Building Your Long-Term Personal Finance CalendarPosted at by ifydcat on category Personal Finance
Keeping track of your personal finances is vitally important, especially in the current economic climate. With financial matters, your situation can go from stable to troubled very quickly, especially if you don’t make the effort to develop a full awareness of your finances. This article will provide you with a great plan for putting your important financial tasks on a reliable schedule.

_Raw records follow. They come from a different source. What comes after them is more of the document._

{"formula": "sodium ferrate(V) (Na3FeO4)", "sg": "I-42m, #121", "xc": "r²SCAN+U", "theoretical density [g/cm³]": 2.68}
{"formula": "SiCl4, 450 °C", "xc": "B3LYP-D3(BJ) energies with OrbMol vibrations in transition-state theory", "common logarithm of the selectivity for the oxide surface": -2.74}
{"formula": "SrAuSb", "sg": "P63/mmc", "xc": "r²SCAN+rVV10", "V/N [Å³/atom]": 27.7, "lab value": "volume 27.40 Å³/atom (diffraction)"}
{"formula": "ErThAl4", "sg": "P6/mmm, #191", "xc": "r²SCAN", "E_f [eV per atom]": -0.50}
{"formula": "LaIr3Ga2", "sg": "P6/mmm, #191", "xc": "r²SCAN", "calculated energy band gap [eV]": 0.00}
{"formula": "Rh2SnSbP2", "sg": "P2_1, #4", "xc": "r²SCAN", "V/N [Å³/atom]": 18.6}
{"formula": "La3PbC", "sg": "Pm-3m", "case": "(210) surface", "xc": "r²SCAN+rVV10", "surface energy [J/m^2]": 1.08}
{"formula": "La3Mg4Ge4", "sg": "Immm, #71", "case": "(011) surface", "xc": "r²SCAN", "surface energy [J/m^2]": 0.82}
{"formula": "alpha-zirconium nitride chloride", "sg": "Pmmn, #59", "xc": "r²SCAN+rVV10", "theoretical density [g/cm³]": 3.96, "signed distance to the hull of all other phases (positive above) [meV atom⁻¹]": 59, "cohesive energy of the solid [eV per atom]": 6.16}
{"formula": "TlCuRh2Se4", "sg": "R3m", "xc": "r²SCAN+rVV10", "calculated energy band gap [eV]": 0.00}
{"formula": "ScIr2Si2", "sg": "I4/mmm", "xc": "r²SCAN", "magnetic moment [Bohr magnetons per atom]": 0.00}
{"formula": "Si: silicon with 1 As and 1 C added, and 3 Si removed, structure f0dc77", "xc": "Our DFT code (PBEsol)", "ΔE vs. initial structure [eV]": -0.39}
{"formula": "KAlTe2", "sg": "C2/c, #15", "xc": "r²SCAN+rVV10", "magnetic moment [Bohr magnetons per atom]": 0.00}
{"formula": "antiperovskite Y3SnC", "xc": "r²SCAN", "theoretical density [g/cm³]": 5.65, "signed distance to the hull of all other phases (positive above) [meV atom⁻¹]": -31, "cohesive energy of the solid [eV per atom]": 5.43, "density of states at the Fermi level [per eV per atom]": 0.44}
{"formula": "rhombohedral SbI3", "sg": "R-3", "case": "(0001) surface", "xc": "r²SCAN+rVV10", "electron affinity (semilocal DFT) [eV]": 3.94, "E_vac − E_VBM (semilocal DFT) [eV]": 6.23}
{"formula": "ZrSiTe", "sg": "P4/nmm", "xc": "r²SCAN+D4", "energy of exfoliation [meV Å⁻²]": 21.1, "E_exf (no vdW term) [meV Å⁻²]": 8.3}
{"formula": "YZrRh2", "sg": "Pm-3m", "xc": "r²SCAN+rVV10", "calculated energy band gap [eV]": 0.00}
{"formula": "TmNi2P2", "sg": "Pnma, #62", "xc": "r²SCAN", "remark": "4f moments left out", "magnetic moment [Bohr magnetons per atom]": 0.00}
{"formula": "CeAc2O5", "sg": "R-3m, #166", "xc": "r²SCAN", "V/N [Å³/atom]": 16.5}
{"formula": "TiCuHg2", "sg": "I-4m2, #119", "xc": "r²SCAN", "V/N [Å³/atom]": 17.5}
{"formula": "Ra3La4O9", "sg": "R3", "case": "element: O, temperature: 1200, vacancies: 2", "xc": "PET-MAD corrected by r²SCAN, by classical dynamics", "remark": "an upper limit", "base-10 logarithm of the oxygen tracer diffusivity D* (or its upper bound) at 1200 K and 2% vacancies on the O sublattice, by MD using a DFT-corrected machine-learning potential [cm²/s]": -6.18, "log σ_ion (or upper bound) for O at T = 1200 K and 2% O-site vacancy concentration [log₁₀ of S/cm]": -0.83}
{"formula": "AlN: AlN with 2 C and 1 H added, structure 0beba0", "xc": "Our DFT code (PBEsol)", "ΔE vs. initial structure [eV]": 0.49}
{"formula": "Ge_(1−x)Si_x (x = 10%) doped with 10^19.92 cm⁻³ Ga and grown at 900 °C", "xc": "VASP (PBEsol)", "log₁₀ of the valence-band hole concentration in cm⁻³": 19.92, "log10 concentration at the solubility limit (at./cm³)": 20.93, "supersaturation of the dopant [eV]": -0.687}
{"formula": "L12 NbRh3", "case": "(110) surface", "xc": "GGA-PBE", "surface energy [J/m^2]": 2.54}
{"formula": "AlTe2", "sg": "C2/m, #12", "xc": "r²SCAN+rVV10", "theoretical density [g/cm³]": 4.92, "signed distance to the hull of all other phases (positive above) [meV atom⁻¹]": 126, "cohesive energy of the solid [eV per atom]": 3.23}
{"formula": "CuGaO2, doped with 10^18 cm⁻³ Mg, grown at 910 °C with anion share 1 and copper share 0.5 and 10^0 bar of hydrogen, annealed at 600 °C", "xc": "Our DFT code (r²SCAN)", "remark": "hydrogen from H2 or its compound with the anion, whichever gives it the lower chemical potential", "log10 of the compensating charge concentration in cm⁻³": 15.11, "supersaturation of the dopant [eV]": -1.05}
{"formula": "Th2Sn", "sg": "P6_3/mmc, #194", "case": "(11-20) surface", "xc": "GGA-PBE", "work function φ [eV]": 3.41}
{"formula": "KBa2NbO5", "sg": "I4/mcm", "xc": "HSE", "calculated Eg^dir [eV]": 3.39}
{"formula": "Li4TeI2", "sg": "P-3m1, #164", "case": "(0001) surface", "xc": "r²SCAN+rVV10", "ionization energy [eV]": 6.33}
{"formula": "SiO2: α-quartz with 2 O removed, structure 684dbd", "xc": "Our DFT code (PBEsol)", "ΔE vs. initial structure [eV]": -0.02}
{"formula": "MoSi2-type Hf2Cu", "case": "(001) surface, alternative slab cut", "xc": "r²SCAN+rVV10", "surface energy [J/m^2]": 2.15}
{"formula": "rhombohedral aluminum carbide", "case": "(0001) surface", "xc": "r²SCAN+rVV10", "surface energy [J/m^2]": 1.40}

Monthly matters come first. In this time frame, one of the greatest dangers you need to watch out for is paperless billing. It’s simply more convenient for many people to handle their finances electronically these days. The problem is that a monthly email somehow seems less important than a letter in your mailbox. It’s easy to neglect your financial statements if they arrive online. You need to break the habit of ignoring these statements if you’ve fallen into that. Every month you have to review the activity on each of your bank and credit card accounts. This means you also need to keep records of your own (or save all of your receipts) in order to verify the accuracy of all the charges that appear on your statements.
On a longer time frame, there are important financial tasks for you to attend to every six months. This is the proper interval for checking your financial service arrangements and doing a little speculative comparison shopping. You should review the rates and policies attached to your ongoing services, such as insurance and credit card accounts, in order to verify that you’re still getting a good deal. When you do this review, use fresh documentation from your companies, not old copies of your agreements. Their policies may have changed. You want to take a quick look at the offers being made by competitors at this time. If you find a better deal out there, you can contact your current company and request a matching discount. They may well be inclined to give you one, especially if you have a long history with the company.
There are two big financial matters you need to attend to annually: your taxes and your credit reports. Filing your taxes is, of course, a legal obligation; you should do your best to treat checking your credit scores the same way. Mistakes on your credit reports can seriously impact your overall financial resources. You should request your free reports from each of the credit reporting bureaus every year and address any erroneous entries you find. Tax time makes an excellent reminder for this process. Make a habit of sending for your reports after you file your taxes.
Finally, a note about scheduling all of these different tasks. Doing your taxes is the least flexible item on this list; you have a deadline for that and a limited amount of time to prepare them before it. You have more leeway with all of your other financial tasks. Put them on a calendar to help you remember them at the appropriate time. Also, try to keep them from lining up. If the 15th of June rolls around and your calendar says it’s time to review your checking account, your credit card statements, agreements, your insurance policy and your mortgage, something will very likely get neglected. Spread your schedule out.
It can take a lot of work to stay abreast of your financial concerns, especially when you don’t have a schedule for doing it. Take this article’s advice into consideration and build yourself a financial calendar. You’ll find it minimizes the effort you have to spend on your finances and greatly improves your overall awareness of your money.